A: 

It depends how often you need to do that and how specifically. There is such a thing as a transforming iterator, and you could make one such that

vcopy( deref_iter( v.begin() ), deref_iter( v.end() ) );

would do what you want. However, that's not that much easier than what you have, and a straightforward function taking a pointer-vector and returning an object-vector would be easier to implement and to use.

Potatoswatter
+3  A: 

You can transform() the container:

struct deref { // NO! I don't want to derive, LEAVE ME ALONE!
    template<typename P>
    const P& operator()(const P* const p) const { return *p; }
};

// ...
    vector<Line*> orig; // assume full ...
    vector<Line> cp(orig.size());
    transform(orig.begin(), orig.end(), cp.begin(), deref());
wilhelmtell
This looks much better.Thanks, i was looking for something like this.
Tom
should be transform (..., ....,...., deref<Line>()) ?
Tom
If it's expensive to create a default `Line` object then don't pass `orig.size()` to the ctor of `cp`. Rather, construct `cp` empty and then call `cp.reserve(orig.size())`. This will result in an extra line of code but will avoid initializing each `Line` object (through the default ctor of `Line`, supposedly an expensive operation) in `cp`.
wilhelmtell
@Tom no, `deref` isn't a template.
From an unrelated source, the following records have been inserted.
DFT results

PBE+D3(BJ) gives a (110) slab of KCl (thickness: approx. 8 Å) an E_vac − E_VBM of 5.28 eV. HSE06@PBE predicts that the (110) surface of HfGeTe4 (Cmc21) (11.5 Å film) has an E_vac − E_VBM of 5.06 eV. DFT-PBE predicts that a 2D sheet of orthorhombic GeS (1 ML) has an E_vac − E_VBM of 5.02 eV. When GeS (orthorhombic (GeS-type, Pnma)) is measured, the ionisation energy is 5.7 eV (photoemission). DFT (LDA) predicts that a (0001)-oriented surface of rh-In₂O₃ (9.6 Å thick layer) has an E_vac − E_VBM of 6.72 eV. Experiment gives In2O3 (Ia-3) an ionisation energy of 8.15 eV. HSE06@PBE predicts that a (110)-oriented surface of rocksalt LiCl (Fm3̄m) (3.6 Å thick layer) has an E_vac − E_VBM of 8.03 eV. PBE0@PBE predicts that a (001) slab of ZrGeO₄ (thickness: approx. 10 Å) has an E_vac − E_VBM of 9.19 eV. DFT-PBE predicts that a (110)-oriented surface of NaCl (15.8 Å thick layer) has an E_vac − E_VBM of 6.28 eV. Measurements on NaCl (Fm-3m) find an ionisation energy of 8.54 eV (photoelectric threshold). DFT-PBEsol predicts that a (001)-oriented surface of rocksalt PbTe (Fm3̄m) (19.3 Å thick layer) has an E_vac − E_VBM of 4.58 eV. Measurements on PbTe (Fm-3m) find an ionisation energy of 4.9 eV (photoemission threshold). DFT-r2SCAN gives a (110)-oriented surface of GaP (3.8 Å thick layer) an E_vac − E_VBM of 5.85 eV. As measured, the (110) surface of GaP (F-43m) has an ionisation energy of 6.01 eV ((110) face). RPBE gives a (100)-oriented surface of ZrO₂ (P4₂/nmc) (7.2 Å thick layer) an E_vac − E_VBM of 5.51 eV. DFT-PBE gives a sheet of Sn2GeSe6 an E_vac − E_VBM of 5.77 eV. PBE+D3(BJ) predicts that a sheet of Mg2ClBr3 (P2/m) (2 layers) has an E_vac − E_VBM of 7.30 eV. HSE06@PBE predicts that a 2D sheet of In₂TeSe (Cm) (1 ML) (remark: doubtful) has an E_vac − E_VBM of 6.08 eV. WC gives the (11-20) surface of KCaCO3F (P-6m2) (12.9 Å film) an E_vac − E_VBM of 5.46 eV. rVV10 predicts that a 2D sheet of 2H-WTe₂ (P6₃/mmc) (3-layer slab) has an E_vac − E_VBM of 4.77 eV. r²SCAN+rVV10 gives a (010)-oriented surface of SnSiO₄ (Cmmm) (13.0 Å thick layer) an E_vac − E_VBM of 7.63 eV. revPBE gives a 2D sheet of TiS₃ (P2₁/m) (2-layer slab) an E_vac − E_VBM of 5.37 eV. vdW-DF-cx gives a (010)-oriented surface of double perovskite LiLa₂TaO₆ (8.6 Å thick layer) an E_vac − E_VBM of 5.40 eV. PBEsol+U gives the (100) surface of CoNbO4 (C2/m) (17.3 Å film) (remark: doubtful: the cells may differ in a second way, such as a distortion that only some of them made, so their differences needn't come from the stated change) an E_vac − E_VBM of 8.92 eV. optB88-vdW gives a (101̄1)-oriented surface of GaAlO₃ (R3̄) (8.1 Å thick layer) an E_vac − E_VBM of 7.44 eV. DFT-r2SCAN gives a (001)-oriented surface of anatase HfO₂ (7.8 Å thick layer) an E_vac − E_VBM of 6.17 eV. DFT-PBE gives a (001)-oriented surface of tetragonal scheelite BiVO₄ (11.8 Å thick layer) an E_vac − E_VBM of 7.27 eV. LAK gives a sheet of InS an E_vac − E_VBM of 6.71 eV. HSE06@PBE gives a (001)-oriented surface of niningerite (MgS) (15.7 Å thick layer) an E_vac − E_VBM of 6.17 eV. DFT (LDA) gives a 2D sheet of CrOBr an E_vac − E_VBM of 4.95 eV. PW91 gives a (111)-oriented surface of cubic diamond (C) (6.2 Å layer with hydrogen surface passivation) an E_vac − E_VBM of 3.92 eV. DFT-PBE gives a (0001) film of Lu2O3 (about 12 Å thick, with Se for the outermost O) (remark: doubtful) an E_vac − E_VBM of 5.90 eV. DFT-r2SCAN gives a sheet of α-SnO (P4/nmm) (3 layers) an E_vac − E_VBM of 4.43 eV. Experiment gives SnO (P4/nmm) an ionisation energy of 4.65 eV (film, p-type, measured in air, photoelectron spectroscopy in air). DFT-PBEsol gives a (112̄0)-oriented surface of Ga₃PAsSb (P3m1) (4.1 Å thick layer) an E_vac − E_VBM of 5.19 eV. DFT-PBE predicts that a (001)-oriented surface of Al₄GeO₈ (C2/m) (7.6 Å thick layer) has an E_vac − E_VBM of 6.59 eV. DFT-r2SCAN gives the (101) surface of RbInTe2 (I4/mcm) (11.3 Å film) an E_vac − E_VBM of 4.90 eV. DFT-HSE06 predicts that a (112̄0)-oriented surface of In₅As₂Sb₃ (R3m) (9.0 Å thick layer) has an E_vac − E_VBM of 5.06 eV.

Simulation summary

H2O on the Si(100)-(2×1):Br surface, one Br on every dimer atom, molecularly adsorbed at 0.85 per nm² by r²SCAN+rVV10 -> surface deformation energy 0.11 eV, adsorbate strain energy (distortion/interaction analysis) 0.01 eV, ΔE_int of the deformed adsorbate and slab -0.43 eV, nonlocal dispersion contribution to the adsorption energy -0.17 eV, zero-point vibrational energy difference upon adsorption 0.06 eV, highest harmonic ν̃ of the adsorbate 3707 1/cm
RuO4 on the TiN(111) surface passivated by 1 ML of oxygen in the next nitrogen lattice sites, a third of it O-H groups and the rest bare O, molecularly adsorbed at 1.08 per nm² by r²SCAN+rVV10 (remark: partly dissociated, with a bond stretched by over 18%; an idealized termination; a bond of the surface opens) -> surface deformation energy 7.31 eV, adsorbate strain energy (distortion/interaction analysis) 6.76 eV, ΔE_int of the deformed adsorbate and slab -18.09 eV, nonlocal dispersion contribution to the adsorption energy -0.08 eV, zero-point vibrational energy difference upon adsorption 0.02 eV, highest harmonic ν̃ of the adsorbate 1011 1/cm
SiH2Cl2 on Ge(100)-(2×1) bearing an OH–H pair on every dimer in the same-side (non-alternating) arrangement along the row, molecularly adsorbed at 0.78 per nm² by r²SCAN+rVV10 (remark: at best metastable, as a reacted form is lower in r2SCAN+rVV10) -> surface deformation energy 0.22 eV, adsorbate strain energy (distortion/interaction analysis) 0.75 eV, ΔE_int of the deformed adsorbate and slab -1.54 eV, nonlocal dispersion contribution to the adsorption energy -0.30 eV, zero-point vibrational energy difference upon adsorption 0.04 eV, highest harmonic ν̃ of the adsorbate 2267 1/cm
W(NtBu)2(NMe2)2 adsorbed on bare Ir(111), molecularly adsorbed at 0.63 per nm² by r²SCAN+rVV10 -> surface deformation energy 0.63 eV, adsorbate strain energy (distortion/interaction analysis) 3.69 eV, ΔE_int of the deformed adsorbate and slab -8.20 eV, nonlocal dispersion contribution to the adsorption energy -1.77 eV
CHF3 adsorbed on bare α-quartz SiO2(0001) with siloxane-bridge termination, molecularly adsorbed at 0.70 per nm² by r²SCAN+rVV10 -> surface deformation energy 0.00 eV, adsorbate strain energy (distortion/interaction analysis) 0.00 eV, ΔE_int of the deformed adsorbate and slab -0.26 eV, nonlocal dispersion contribution to the adsorption energy -0.14 eV, zero-point vibrational energy difference upon adsorption 0.02 eV, highest harmonic ν̃ of the adsorbate 3149 1/cm
SiH(NMe2)3 adsorbed on fluorinated α-Al2O3(0001), with 15.3 bridging F per nm², molecularly adsorbed at 0.73 per nm² by r²SCAN+rVV10 -> surface deformation energy 0.00 eV, adsorbate strain energy (distortion/interaction analysis) 0.01 eV, ΔE_int of the deformed adsorbate and slab -0.50 eV, nonlocal dispersion contribution to the adsorption energy -0.42 eV
SiMe3(OEt) adsorbed on hydroxylated monoclinic HfO2(-111), with 2.3 terminal OH and 2.3 bridging OH per nm², molecularly adsorbed at 0.76 per nm² by r²SCAN+rVV10 -> surface deformation energy 0.26 eV, adsorbate strain energy (distortion/interaction analysis) 0.30 eV, ΔE_int of the deformed adsorbate and slab -1.85 eV, nonlocal dispersion contribution to the adsorption energy -0.59 eV
clean amorphous InGaZnO4 with adsorbed HF, molecularly adsorbed at 0.86 per nm² by r²SCAN+rVV10 (remark: one small patch, and a learned potential made the glass; at best metastable, as a reacted form is lower in r2SCAN+rVV10) -> surface deformation energy 0.29 eV, adsorbate strain energy (distortion/interaction analysis) 0.46 eV, ΔE_int of the deformed adsorbate and slab -1.66 eV, nonlocal dispersion contribution to the adsorption energy -0.13 eV, zero-point vibrational energy difference upon adsorption 0.04 eV, highest harmonic ν̃ of the adsorbate 1608 1/cm
AlCl3 on Ru(0001) precovered with 0.25 ML O in hcp sites, (2×2) cell, molecularly adsorbed at 0.99 per nm² by r²SCAN+rVV10 -> surface deformation energy 0.23 eV, adsorbate strain energy (distortion/interaction analysis) 0.74 eV, ΔE_int of the deformed adsorbate and slab -3.52 eV, nonlocal dispersion contribution to the adsorption energy -0.48 eV, zero-point vibrational energy difference upon adsorption 0.03 eV, highest harmonic ν̃ of the adsorbate 692 1/cm
AlCl3/a-Si3N4 (4.3 F nm⁻², 4.3 NH nm⁻²), molecularly adsorbed at 0.86 per nm² by r²SCAN+rVV10 (remark: one small patch, and a learned potential made the glass; the surface is metastable, as it has a lower form) -> surface deformation energy 0.44 eV, adsorbate strain energy (distortion/interaction analysis) 0.45 eV, ΔE_int of the deformed adsorbate and slab -2.64 eV, nonlocal dispersion contribution to the adsorption energy -0.33 eV, zero-point vibrational energy difference upon adsorption 0.03 eV, highest harmonic ν̃ of the adsorbate 561 1/cm
Al(NMe2)3 adsorbed on hydroxylated anatase TiO2(001), with 4.7 terminal OH per nm², molecularly adsorbed at 0.78 per nm² by r²SCAN+rVV10 (remark: the real surface's reconstruction is left out; at best metastable, as a reacted form is lower in r2SCAN+rVV10) -> surface deformation energy 1.91 eV, adsorbate strain energy (distortion/interaction analysis) 1.89 eV, ΔE_int of the deformed adsorbate and slab -5.93 eV, nonlocal dispersion contribution to the adsorption energy -0.87 eV
atomic Cl adsorbed on bare tetragonal SrTiO3(001), TiO2-ended, coverage 0.83 per nm² by r²SCAN+rVV10 (remark: a self-trapped state could be lower; the gap nearly closes, so it's sensitive to the cell and method; the real surface's reconstruction is left out) -> surface deformation energy 1.05 eV, ΔE_int of the deformed adsorbate and slab -2.92 eV, nonlocal dispersion contribution to the adsorption energy -0.11 eV, zero-point vibrational energy difference upon adsorption 0.03 eV, highest harmonic ν̃ of the adsorbate 416 1/cm
BiMe3 adsorbed on bare Cu(111), coverage 1.14 per nm², intact by r²SCAN+rVV10 -> surface deformation energy 0.01 eV, adsorbate strain energy (distortion/interaction analysis) 0.07 eV, ΔE_int of the deformed adsorbate and slab -1.25 eV, nonlocal dispersion contribution to the adsorption energy -0.49 eV
tricarbonyl(2,3-dimethylbutadiene)ruthenium adsorbed on bare θ-TaN(0001), ending in Ta, molecularly adsorbed at 1.12 per nm² by r²SCAN+rVV10 (remark: the surface is metastable, as it has a lower form) -> surface deformation energy 0.49 eV, adsorbate strain energy (distortion/interaction analysis) 8.20 eV, ΔE_int of the deformed adsorbate and slab -16.97 eV, nonlocal dispersion contribution to the adsorption energy -1.17 eV
PhSH adsorbed on Co(0001), with a full layer of H in fcc hollows, coverage 1.19 per nm², intact by r²SCAN+rVV10 -> surface deformation energy 0.01 eV, adsorbate strain energy (distortion/interaction analysis) 0.00 eV, ΔE_int of the deformed adsorbate and slab -0.68 eV, nonlocal dispersion contribution to the adsorption energy -0.50 eV
In(NMe2)3 adsorbed on bare wurtzite ZnO(10-10), molecularly adsorbed at 0.54 per nm² by r²SCAN+rVV10 -> surface deformation energy 1.75 eV, adsorbate strain energy (distortion/interaction analysis) 1.88 eV, ΔE_int of the deformed adsorbate and slab -8.13 eV, nonlocal dispersion contribution to the adsorption energy -0.91 eV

It's a regular struct that has a template member function. The `transform()` algorithm doesn't need to instantiate the template `deref::operator()()` (i.e. It Just Works(tm)) because the compiler can deduce the template arguments through the function's arguments.
wilhelmtell
@wilhelmtell Thanks for clearing that up
Tom
@Tom the reason I didn't derive from `std::unary_function` (apart from the verbosity of this ritual, which I don't like) is that I'd then have to template `deref` in order to pass the template arguments which `operator()()` uses to `std::unary_function()`. Then, when you use `deref` you'd have to instantiate the template (which is the most annoying side-effect!) as you did in your comment above. All this work, for a couple of typedefs, isn't worth it IMHO.